Monday, August 04, 2014

Peter Sagan: It's All About the Benjamins (Yeah!)

Pony Up, Tinkov!: so, it seems Oleg Tinkov hasn't *quite* got fan-frenzied babemeister Peter Sagan in the bag just yet: our hero tweeted today his head is "bursting" with thoughts of his future, among them Team Alonso, Astana, *and* Tinkoff-Saxo (Alonso, really?) Translation: pay up, Tinkov, I may have blown the Tour de France but I'm still the hottest man on the market! Oh, Oleg, you shoulda signed 'im when you got the 1000 re-tweets you asked for...

Roman Candle: meantime, after Oleg went on a(nother) twit-rampage over UCI's Kreuziger of poor Roman, his slightly calmer counterpart Stefan Feltrin penned an open letter to the rules-changing scumlords over at UCI, politely blasting new-gen chief Brian Cookson for inconsistency, hypocrisy, and general toolery. Even worse, they're WASTING MONEY PAYING THIS GUY NOT TO RACE, you cash-gouging bastards! Gentlemen and ladies, I think you oughta take this as the raindrop before the hurricane that it is, and free this poor kid to race before Oleg *really* gets pissed. Hell, he's terrifying enough when he's happy--and his boy Alberto's missing the Vuelta, too!

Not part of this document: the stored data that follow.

DFT results

tetragonal Be$_2$TeSe in No. 122
functional: r2SCAN with independent particles and HSE06's gap, at 589 nm
birefringence at 589 nm, if that lies below the direct gap: 0.003
refractive index at 589 nm, if that lies below the direct gap: 2.63

orthorhombic CaO$_3$ in No. 41
functional: r2SCAN with independent particles and HSE06's gap, at 589 nm
birefringence at 589 nm, if that lies below the direct gap: 0.061
refractive index at 589 nm, if that lies below the direct gap: 1.71

LiCu5I6 in C2
functional: r2SCAN with independent particles and HSE06's gap, at 589 nm
birefringence at 589 nm, if that lies below the direct gap: 0.003
refractive index at 589 nm, if that lies below the direct gap: 2.30

orthorhombic Lu$_2$Ba$_2$O$_5$ in No. 46
functional: r2SCAN with independent particles and HSE06's gap, at 589 nm
birefringence at 589 nm, if that lies below the direct gap: 0.017
refractive index at 589 nm, if that lies below the direct gap: 1.93

orthorhombic Al$_3$ScN$_4$ in No. 38
functional: r2SCAN with independent particles and HSE06's gap, at 589 nm
birefringence at 589 nm, if that lies below the direct gap: 0.024
refractive index at 589 nm, if that lies below the direct gap: 2.22

wurtzite-derived Zn$_2$PN$_3$
functional: r2SCAN with independent particles and HSE06's gap, at 589 nm
birefringence at 589 nm, if that lies below the direct gap: 0.006
refractive index at 589 nm, if that lies below the direct gap: 2.18

YSc(BO3)2 in R-3
functional: r2SCAN with independent particles and HSE06's gap, at 589 nm
birefringence at 589 nm, if that lies below the direct gap: 0.057
refractive index at 589 nm, if that lies below the direct gap: 1.79

rhombohedral zinc germanate
functional: r2SCAN with independent particles and HSE06's gap, at 589 nm
birefringence at 589 nm, if that lies below the direct gap: 0.024
refractive index at 589 nm, if that lies below the direct gap: 1.77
- orthorhombic ordered Mg₀.₅Hg₀.₅Te [Aem2, No. 39]: PBEsol effective mass of electrons 0.08 m_e
- C4H3Cl2NS [P21/c], at 3 GPa: rVV10 effective mass of electrons 1.31 m_e
- rhombohedral Li₂ScAlO₄ [R3̄m, No. 166]: PBEsol effective mass of electrons 0.55 m_e
- Ag2CO3 [P21/m], -1% uniaxial strain along [001]: r2SCAN effective mass of electrons 0.72 m_e
- trigonal PbCd₂SeTe₂ [P3m1, No. 156]: LDA (remark: doubtful: the gap is so narrow that the bands may be inverted) effective mass of electrons 0.15 m_e
- monoclinic Co₂V₂O₇ [C2/c, No. 15]: HSE06 (remark: doubtful) effective mass of electrons 2.46 m_e
- monoclinic BiS₂ [C2/m, No. 12]: MGGAC effective mass of electrons 0.32 m_e
- RaAg2SiSe4 [I222]: mBEEF effective mass of electrons 0.24 m_e
- orthorhombic CdMgSeTe [Pmn2₁, No. 31], in the unit cell of HgMgSeTe: PBEsol effective mass of electrons 0.12 m_e
- Mg2P2O7 [P21/c], on the lattice of Fe2P2O7: MS1 effective mass of electrons 0.46 m_e
- triclinic CH₃N₃O₂Se [P1̄, No. 2], (010) plane strained biaxially by -0.8%: r2SCAN+D3(BJ) (remark: doubtful) effective mass of electrons 3.58 m_e
- orthorhombic Li₃AgI₄ [Amm2, No. 38]: PBEsol+U effective mass of electrons 0.28 m_e
- triclinic Mo₂O₂ICl₇ [P1, No. 1], under 0.5 GPa pressure: r2SCAN+rVV10 effective mass of electrons 1.40 m_e
- GeIn2S4 [C2/m]: mTASK (remark: doubtful) effective mass of electrons 0.26 m_e
- PbPtO4 [I41md]: SCAN effective mass of electrons 0.34 m_e
- monoclinic CCl₃F₃Si [C2/m, No. 12]: rVV10 effective mass of electrons 1.98 m_e
- rhombohedral AgCN [R3m, No. 160], (112̄0) plane strained biaxially by -1%: r2SCAN+D3(BJ) (remark: doubtful: it relaxed to a cell whose proportions differ from the given one's by over 8%) effective mass of electrons 0.56 m_e
- orthorhombic Bi₂MoO₆ [Aea2, No. 41]: r2SCAN (remark: doubtful) effective mass of electrons 1.55 m_e
- trigonal Cd₂Al₂S₂Se₃ [P3̄m1, No. 164]: PBEsol+D3 (remark: doubtful) effective mass of electrons 0.15 m_e
- monoclinic MgZnSi₂P₄O₁₆ [C2/m, No. 12]: PBEsol effective mass of electrons 0.48 m_e
- monoclinic C₂H₆Hg [P2₁/c, No. 14], under 1.5 GPa pressure: HSE06+D3 effective mass of electrons 0.90 m_e
- monoclinic C₂₀H₈N₂S₄ [P2₁, No. 4], under 3 GPa pressure: r2SCAN+D3(BJ) effective mass of electrons 6.19 m_e
- tetragonal CdHg₂ZnTe₄ [P4̄m2, No. 115]: MGGAC effective mass of electrons 0.10 m_e
- In3AuO6 [P-1], at 2 GPa: SCAN+rVV10 effective mass of electrons 0.23 m_e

Simulation summary

formula	symmetry	functional	remark	bulk ballistic conductance per area at 300 K (along [100]) [×10¹⁵ S/m²]
WSi2	I4/mmm	RPBE on rescaled r²SCAN geometries	not checked against measurements	0.131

DFT results

Formula  Symmetry  System  Method  Remark  Result
LaY4P5  Immm  (001) surface, 10.0 Å film  HSE06  -  DOS within ~0.2 eV of EF 0.126 states/eV per atom
In₄Ag  I4/m  -  r2SCAN+SOC  -  DOS within ~0.2 eV of EF 0.432 states/eV per atom
(110) CoCrTi₂ surface  P4/mmm  10.4 Å thick  r2SCAN  doubtful  DOS within ~0.2 eV of EF 0.825 states/eV per atom; near-EF spin polarization -21.64 %; maximum local spin moment 3.176 μ_B
(100) Ni₅Fe₄ surface  I4/mmm  3.8 Å thick  r2SCAN  -  DOS within ~0.2 eV of EF 0.781 states/eV per atom; near-EF spin polarization -62.48 %; maximum local spin moment 3.206 μ_B
(112̄0) AlNb₄C₂As surface  P6̄m2  6.4 Å thick  r2SCAN+D3(BJ)  -  DOS within ~0.2 eV of EF 0.595 states/eV per atom
Pd₃Hf  -  film with its surfaces parallel to the (0001) planes, ~12 Å thick, outermost Pd replaced by Pt  r2SCAN  -  DOS within ~0.2 eV of EF 0.227 states/eV per atom
(110) Ni₃Co₂ surface  I4/mmm  5.2 Å thick  HSE06  doubtful: the run may have ended in a false, metastable or unconverged electronic or spin state  DOS within ~0.2 eV of EF 0.164 states/eV per atom; near-EF spin polarization 37.13 %; maximum local spin moment 2.329 μ_B
(010) RhTaGe surface  Pnma  5.7 Å thick  r2SCAN  -  DOS within ~0.2 eV of EF 0.648 states/eV per atom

Computed values

At the HSE06 ΔSCF on r2SCAN+rVV10 geometries level, a C atom (bonded to H and 2 C, and to Ga of the surface) of intact adsorbed MgCp2 on clean a-InGaZnO4 slab (coverage 0.86 per nm²) (remark: not checked against measurements; one small patch, and a learned potential made the glass; partly dissociated, with a bond stretched by over 18%; at best metastable, as a reacted form is lower) shows a chemical shift of the C 1s binding energy against C with H, 2 C and Mg neighbours in magnesocene vapour of -0.56 eV.
According to DFT-r2SCAN, Mg on Ta's site in rock-salt TaC (space group Fm-3m) (remark: not checked against measurements) has a triply degenerate eigenvalue of the elastic dipole tensor (> 0 for dilatation of the crystal) of -0.5 eV.
At the DFT-r2SCAN level, an O atom (bonded to 2 In and 1 Zn at 1.87 to 2.14 Å) in amorphous 4:1:1 indium-gallium-zinc oxide (defect-free, quenched sample 1) (remark: such values missed their lab check; a learned potential made the glass) shows an electric quadrupole coupling constant C_Q of the O-17 nucleus of 5.06 MHz and an asymmetry ηQ of the quadrupole coupling tensor of 0.42.
At the HSE06 on r2SCAN+rVV10 geometries level, lanthanum-doped Hf0.5Zr0.5O2 in the polar Pca2_1 phase, La on 6.25% of cation sites with compensating V_O on 1.56% of O sites (clamped to the polar phase's (111) plane at +2% biaxial strain, in its own lowest orientation, one quasi-random Hf15Zr15La2O63 cell) (remark: not checked against measurements) shows a calculated energy band gap (counting any defect levels) of 5.0 eV.
At the r2SCAN-D4/SMD//B3LYP-D4 level, the solution-phase reaction H2O + Ga(OH)2(NH2)(H2O) → NH3 + Ga(OH)3(H2O) (solvent: water) (undissociated molecules at 1 mol/L in pure water, no explicit solvent) (remark: checked against only a few measurements) shows a ΔG_rxn at 25 °C of 40.7 kJ/mol.
At the B2GP-PLYP-D3(BJ)//ωB97X-D3(BJ) level, the gas-phase dissociation AlO(OH) → Al(OH) + O (remark: not checked against measurements) shows a dissociation energy at 0 K of 4.39 eV.
At the rev-vdW-DF2 level, an ordered monolayer of the phosphonic acid C4H11O3P (R-PO(OH)2 → RPO3* + H2, R = butyl) on adsorbate-free W(110) surface (4.72 molecules per nm², 1 per cell) (remark: this kind of calculation missed its lab check; such changes were mostly too negative) shows a work function change upon coating of -1.74 eV.
At the PBEsol ΔSCF on r2SCAN+rVV10 geometries level, an N atom (in C6H19N2Si, which has no bond to the surface; bonded to H, 2 C and Si) of reacted SiMe2(NMe2)2 (turned into C6H19N2Si (with H from the slab, with no bond to the surface)) on Ru(0001), with a full layer of H in fcc hollows (coverage 0.99 per nm²) (remark: its lab check passed, but had no case like this; other products may be lower; the hole is probably overscreened in this small cell; a charge-transfer final state, so the main line may lie higher) shows a N 1s core-level binding energy (CLBE, Fermi-level reference, aligned to one measured peak) of 401.81 eV.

Simulation summary

crystal & symmetry & theory & result \\
\hline
Hg2TeS & I-42d & r²SCAN & net moment 0.00 μB per atom \\
GaO & Pnnm & r²SCAN & density 4.80 g/cm³; energy above competing phases 36 meV/atom \\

According to HSE06@PBE, In6Ga2Te3Se5 in Pm, monoclinic ((001) in-plane biaxial strain of +1%) has a calculated band gap of 0.39 eV. At the LDA level, SrZnF4 in P4/mmm, tetragonal shows a calculated band gap of 3.83 eV.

DFT results

1. MoO3 [P212121]: HSE06 hybrid DFT calculated minimum direct energy gap 3.77 eV [lab value: MoO3 (orthorhombic alpha-MoO3, Pnma): smallest direct gap 3.2 eV (nanostructure, diffuse reflectance spectroscopy)]
2. O₃₃Sn₈W₈ [#1]: r²SCAN+U shear modulus 41 GPa, elastic modulus (E) 104 GPa
3. aluminium tantalate [#109]: r²SCAN+rVV10 shear modulus 130 GPa, elastic modulus (E) 330 GPa
4. PbS [P4/ncc]: r²SCANh volume per atom 27.5 Å³/atom [lab value: PbS (Fm-3m): volume 25.86 Å³/atom (120 K, diffraction)]
5. MnCo2Al4 [R-3m], (0001) surface: RPBE hydrogen adsorption energy calculated with the RPBE functional -0.45 eV
6. wurtz-stannite CdGeLi₂O₄, start: r²SCAN: G0W0@r²SCAN lowest direct r2SCAN+G0W0 bandgap 5.24 eV, difference between the direct and fundamental band gaps (G0W0 from r2SCAN) 0.18 eV
7. Si₂Ti₃(111) surface [#127]: r2SCAN meta-GGA work function 4.24 eV
8. RuSbSr [#129]: r²SCAN+rVV10 heat of formation -0.57 eV atom⁻¹
9. TiTaC2 [I41/amd]: revTPSS total magnetic moment per atom 0.00 μB/atom
10. wurtzite zinc(II) oxide(101̄0) surface: r2SCAN meta-GGA electron affinity (semilocal DFT) 4.93 eV, E_vac − E_VBM (semilocal DFT) 6.17 eV [lab value: electron affinity 4.6 eV ((10-10) face), ionisation energy 7.82 eV ((10-10) face)]
11. PbCu12Be5Ge6Se24 [C2]: r2SCAN meta-GGA volume per atom 21.0 Å³/atom
12. Li₃Se₄Si [#2]: HSE06 hybrid DFT calculated minimum direct energy gap 3.11 eV, calculated electronic band gap Eg with SOC included 2.96 eV
13. Al₂Cu₂Fe [#139]: r2SCAN meta-GGA heat of formation -0.22 eV atom⁻¹
14. CuIn₂Pt₂SbZr₃(010) surface [#38]: r2SCAN meta-GGA specific surface energy 1.28 J/m²
15. F₇GaZn₂ [#2]: r2SCAN meta-GGA volume per atom 11.3 Å³/atom
16. Al₆CoGe₂ [#189]: r2SCAN meta-GGA shear modulus 57 GPa, elastic modulus (E) 142 GPa
17. LiMgOF [P4/mmm]: r2SCAN meta-GGA bulk modulus B 105 GPa
18. Bi₃SbSe₆ [#11]: G0W0@r²SCAN (with r²SCAN's spin-orbit coupling added) calculated Eg^dir (G0W0+SOC) 1.07 eV, calculated Eg,dir − Eg (G0W0+SOC) 0.05 eV
19. Se₄Te₂W₃ [#8]: HSE06 hybrid DFT calculated bandgap 1.50 eV
20. Co2MnSb [Cmcm]: r2SCAN meta-GGA total magnetic moment per atom 1.84 μB/atom
21. AlGa₂InO₆ [#33]: r2SCAN meta-GGA calculated minimum direct energy gap 3.12 eV
22. Au₂BaO₄ [#88]: r2SCAN meta-GGA volume per atom 15.4 Å³/atom [lab value: volume 15.14 Å³/atom (diffraction)]
23. Li₅N₃Zn₂ [#166], gap: HSE06, wavelength: 589, thickness: 500: r²SCAN with independent particles and HSE06's gap, at long wavelengths long-wavelength refractive index (IPA) 2.37, long-wavelength birefringence in the independent-particle approximation 0.341
24. Ca₂₄HgO₃₂Sn₃ [#221]: r²SCANh calculated electronic band gap Eg with SOC included 1.98 eV, theoretical density 3.92 g/cm³, signed distance to the hull of all other phases (positive above) 38 meV atom⁻¹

[r2SCAN shifted to the HSE06 gap + SOC] Hf2CoIrBi2 [No. 6]: refractive index at 589 nm (at 28° from a) = 5.11, refractive index at 589 nm (along b) = 5.11, refractive index at 589 nm (at 38° from c) = 5.19
[r2SCAN shifted to the HSE06 gap] Cs2Ce(BO3)2 [No. 166]: refractive index at 589 nm (across c) = 1.91, refractive index at 589 nm (along c) = 1.75
[r2SCAN+rVV10 shifted to the HSE06 gap] P2Se7 [No. 2]: refractive index at 589 nm (at 24° from c) = 2.97, refractive index at 589 nm (at 28° from a) = 3.54, refractive index at 589 nm (at 8° from b) = 4.49
[r2SCAN+U shifted to the HSE06 gap] LiNbO3-type NiTiO3: refractive index at 589 nm (across c) = 2.39, refractive index at 589 nm (along c) = 2.26
[r2SCAN+U+rVV10 shifted to the HSE06 gap] Ti3SeBr7 [No. 143]: refractive index at 589 nm (across c) = 2.55, refractive index at 589 nm (along c) = 2.26
[r2SCAN+rVV10 shifted to the HSE06 gap] KTlPbS2 [No. 12]: refractive index at 589 nm (at 5° from c) = 3.03, refractive index at 589 nm (along b) = 3.18, refractive index at 589 nm (nearly perpendicular to the bc plane) = 3.18
[r2SCAN+rVV10 shifted to the HSE06 gap] TlRhO2 [P21/m]: refractive index at 589 nm (at 25° from c) = 3.39, refractive index at 589 nm (at 24° from a) = 3.80, refractive index at 589 nm (along b) = 4.24
[r2SCAN+rVV10 shifted to the HSE06 gap] Na4Dy3ScTe8 [No. 166]: refractive index at 589 nm (across c) = 3.22, refractive index at 589 nm (along c) = 2.80
[r2SCAN shifted to the HSE06 gap] Ag2TcO2F4 [No. 12]: refractive index at 589 nm (at 37° from c) = 2.03, refractive index at 589 nm (along b) = 2.43, refractive index at 589 nm (at 45° from a) = 4.59
[r2SCAN+U shifted to the HSE06 gap] Na4AlV3O8 [No. 12]: refractive index at 589 nm (nearly perpendicular to the ab plane) = 1.81, refractive index at 589 nm (at 8° from a) = 1.96, refractive index at 589 nm (along b) = 2.17
[r2SCAN+rVV10 shifted to the HSE06 gap] Rb2TlZnCl5 [No. 140]: refractive index at 589 nm (across c) = 1.78, refractive index at 589 nm (along c) = 1.81
[r2SCAN shifted to the HSE06 gap] BaMgSbF7 [P21/c]: refractive index at 589 nm (at 42° from c) = 1.59, refractive index at 589 nm (along b) = 1.60, refractive index at 589 nm (at 37° from a) = 1.60
[r2SCAN+rVV10 shifted to the HSE06 gap] C2H10CdCl4N2 [No. 14]: refractive index at 589 nm (at 34° from a) = 1.72, refractive index at 589 nm (along b) = 1.74, refractive index at 589 nm (at 32° from c) = 1.74
[r2SCAN+U shifted to the HSE06 gap] La2FeGeO6 [P-1]: refractive index at 589 nm (at 25° from c) = 2.12, refractive index at 589 nm (at 57° from b) = 2.15, refractive index at 589 nm (at 60° from b) = 2.17
[r2SCAN+rVV10 shifted to the HSE06 gap] RbPmMgBr6 [No. 163]: refractive index at 589 nm (across c) = 1.79, refractive index at 589 nm (along c) = 1.76
[r2SCAN shifted to the HSE06 gap] Mg2InPN4 [Pmn21]: refractive index at 589 nm (along a) = 2.21, refractive index at 589 nm (along b) = 2.10, refractive index at 589 nm (along c) = 2.16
DFT results

At the r2SCAN level, monoclinic PdPuO4 in No. 14 shows a calculated bandgap of 0.38 eV.
According to r2SCAN, orthorhombic La2ScAg in No. 44 has a density of states at the Fermi level of 1.23 per eV per atom.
According to r²SCAN, AuSc5Se4 [I4/m] has an electron occupation of the 5d subshell per gold atom of 9.5, an occupied Au 5d band center relative to the Fermi level of -5.34 eV, an electron occupation of the 3d subshell per scandium atom of 1.9, an occupied Sc 3d band center relative to the Fermi level of -2.76 eV, an electron occupation of the 4p subshell per selenium atom of 4.8 and an occupied Se 4p band center relative to the Fermi level of -4.86 eV.
At the r²SCAN level, CaIn2Sn6 [C2/m, No. 12] shows an electron occupation of the 5s subshell per indium atom of 1.4, an occupied In 5s band center relative to the Fermi level of -4.79 eV, an electron occupation of the 5p subshell per indium atom of 1.8, an occupied In 5p band center relative to the Fermi level of -3.55 eV, an electron occupation of the 5s subshell per tin atom of 1.6 and an occupied Sn 5s band center relative to the Fermi level of -6.79 eV.
At the r²SCAN level, PtCu6Ag [P4/mmm, No. 123] shows an electron occupation of the 5d subshell per platinum atom of 9.3, an occupied Pt 5d band center relative to the Fermi level of -3.28 eV, an electron occupation of the 3d subshell per copper atom of 9.8, an occupied Cu 3d band center relative to the Fermi level of -2.61 eV, an electron occupation of the 4d subshell per silver atom of 9.8 and an occupied Ag 4d band center relative to the Fermi level of -5.38 eV.
At the r2SCAN+rVV10 level, K3Ag3HgCl8 [R-3m] shows an electron occupation of the 3p subshell per chlorine atom of 5.7 and a centre of gravity of the occupied Cl 3p states with respect to the top of the valence band of -2.46 eV.
According to r2SCAN+U, Rb2U(PO4)2 [P-3] has an electron occupation of the 3p subshell per phosphorus atom of 1.0, a centre of gravity of the occupied P 3p states with respect to the top of the valence band of -6.49 eV, an electron occupation of the 2p subshell per oxygen atom of 5.0 and a centre of gravity of the occupied O 2p states with respect to the top of the valence band of -4.22 eV.
According to r²SCAN, ErCo3P2 [Pmmn, No. 59] has an electron occupation of the 5d subshell per erbium atom of 2.4, an electron occupation of the 3d subshell per cobalt atom of 7.9, an occupied Co 3d band center relative to the Fermi level of -2.19 eV, an electron occupation of the 3p subshell per phosphorus atom of 3.7 and an occupied P 3p band center relative to the Fermi level of -5.20 eV.
At the r²SCAN level, MgPd7As2 [I4/mmm, No. 139] shows an electron occupation of the 4d subshell per palladium atom of 9.3, an occupied Pd 4d band center relative to the Fermi level of -3.08 eV, an electron occupation of the 4s subshell per arsenic atom of 1.6, an occupied As 4s band center relative to the Fermi level of -12.24 eV, an electron occupation of the 4p subshell per arsenic atom of 3.5 and an occupied As 4p band center relative to the Fermi level of -4.96 eV.
At the r²SCAN level, MnPd8Cu2 [C2/m, No. 12] shows an electron occupation of the 3d subshell per manganese atom of 5.4, an occupied Mn 3d band center relative to the Fermi level of -2.87 eV, an electron occupation of the 4d subshell per palladium atom of 9.4, an occupied Pd 4d band center relative to the Fermi level of -2.58 eV, an electron occupation of the 3d subshell per copper atom of 9.8 and an occupied Cu 3d band center relative to the Fermi level of -2.02 eV.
- model 2 of an O vacancy with added 2 H near the a-SiO2/a-InGaZnO4 interface, within non-crystalline InGaZnO4, 3.2 Å from interface no. 1: HSE (remark: one site in one model; the passivant doesn't stay bonded at the defect; the defect moves or rebonds away from this site; its depth differs with its charge) net spin magnetic moment in charge state +4 0.00 μB
- polar-face SiO2/4H-SiC structure with one Si atom near the interface replaced by C, 6.4 Å from the SiO2/4H-SiC(000-1) interface (C face, interface 2), on the SiC side, site bonded to 4 C: HSE (remark: one site in one model) net spin magnetic moment in charge state 0 0.00 μB, d_min of the C atom (bond to C, q = 0) 1.655 Å, atomic charge of C in the intrinsic atomic orbital basis, charge state 0 0.10 e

## alpha-cristobalite silicon dioxide
time-dependent r²SCAN results
main EELS peak energy (TDDFT): 23.7 eV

Calculated properties

Task: estimate the r²SCAN result for intermetallic Sc5PdIn4 in P4/mmm.
Answer: E_form -0.62 eV per atom

Task: estimate the r²SCAN result for the lanthanum chromium carbide La2CrC2 in C2/m.
Answer: minimum chromium–carbon bond distance d_min 1.83 Å and minimum lanthanum–carbon bond distance d_min 2.54 Å

Task: estimate the r²SCAN result for Yb2Te4O11 in C2/c.
Answer: pressure coefficient of the band gap dE_g/dP 25.6 meV/GPa, computed bandgap volume deformation potential α_V -1.48 eV, computed a_V (lowest direct gap) -1.44 eV, volume dependence of the magnetic moment, ∂ln m/∂ln V 0.03 and B 57.7 GPa

Q: What does HSE give for the praseodymium gadolinium vanadium oxide PrGdV2O8 in I-4m2 (remark: 4f levels left out)?
A: The computed energy gap is 4.49 eV.

Task: estimate the r²SCAN+U result for the cesium lithium chromium fluoride Cs2LiCr3F12 in R-3m.
Answer: E_hull 0.0 meV per atom and density ρ 4.05 g cm⁻³

Task: estimate the r²SCAN+rVV10 result for the cesium plutonium oxide Cs4PuO5 in I4.
Answer: E_form -2.18 eV per atom

Task: estimate the r²SCAN result for the copper oxide Cu3O4 in Ibam.
Answer: stiffness matrix element C11 299 GPa, stiffness matrix element C12 107 GPa, stiffness matrix element C13 86.0 GPa, stiffness matrix element C22 76.8 GPa, stiffness matrix element C23 45.3 GPa and stiffness matrix element C33 186 GPa

Task: estimate the r²SCAN+SOC result for K2Hg3Ge2S8 in C2.
Answer: VB spin splitting 9 meV, k-linear spin-splitting coefficient of the valence band 0.15 eV Å, conduction band spin-splitting energy 0.00 meV and conduction-band spin-splitting constant α 0.06 eV Å

Q: What does r²SCAN give for intermetallic Th2Ag in I4/mcm?
A: The real dielectric function ε_1(633 nm) is -21 and the imaginary dielectric function ε_2(633 nm) is 28.

Task: estimate the r²SCAN+rVV10 result for the rubidium plutonium chloride RbPu2Cl7 in Cmmm.
Answer: net spin moment 0.00 μB/atom

Q: What does r²SCAN+rVV10 give for Hg3ZrSe2Br6 in P2_1/c?
A: The stiffness matrix element C11 is 35.9 GPa, the stiffness matrix element C12 is 18.7 GPa, the stiffness matrix element C13 is 15.4 GPa, the stiffness matrix element C22 is 35.9 GPa, the stiffness matrix element C23 is 18.9 GPa and the stiffness matrix element C33 is 48.0 GPa.

Task: estimate the r²SCAN shifted to the HSE06 gap result for the lanthanum manganese nitride La2MnN3 in Immm.
Answer: RI at 589 nm (along a) 2.86, index of refraction along b at a wavelength of 589 nm 3.26 and RI at 589 nm (along c) 2.65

| compound | symmetry | theory | real relative permittivity (n² − k²) at 633 nm | optical dielectric constant (imaginary part, 633 nm) |
|---|---|---|---|---|
| Y<sub>4</sub>RhIn | F-43m, no. 216 | DFT-r2SCAN | 5.6 | 16 |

First-principles data

| formula | space group | method | bulk elastic modulus [GPa] |
|---|---|---|---|
| Fe2CoPt2Cu3 | Pmm2 | EAM (force field) | 157 |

Task: estimate the TPSS result for SnWO5 (tin tungsten oxide) (Pmn21).
Answer: electron effective mass 0.59 electron masses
Computed values

formula  space group  system  functional  N(E) within ~0.4 eV of E_F [states/eV per atom]
hexagonal ordered Ta0.5Nb0.5P  P-6m2, No. 187  titanium incorporated on the tantalum sublattice, on 1 of 9 sublattice sites  DFT (PBE)  0.301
According to DFT-PBEsol, ZnCd2Mg3Se6 (P3m1) has a wavenumber of the lowest-lying optical phonon at the Brillouin zone centre (negative if imaginary) of 24.57 cm-1.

All Hail (No, Really, All Hail) the Peloton: finally, as we love Jens Voigt begins the second-to-last race of his professional career (NOOOOOOOOOOOOOOOOOOOO!) over at the Tour of Utah--with former Giro champ Ivan Basso and Tour winner Cadel Evans on hand, so a pretty smokin' field all round--the Tour of Poland's decided to beat both the Giro's pathetic snow, sleet, and freezing temps *and* the weakling Vuelta's sunspot immolation by pounding the riders with hail and sending the cold-soaked boys painfully to the tarmac. Wah, wah, you're hit with plunging balls of rock-sized ice, wah--don't you guys know that soccer players play when it SPRINKLES out?! And that sometimes other guys BRUSH INTO THEIR ANKLES?! Quit yer cryin' you babies!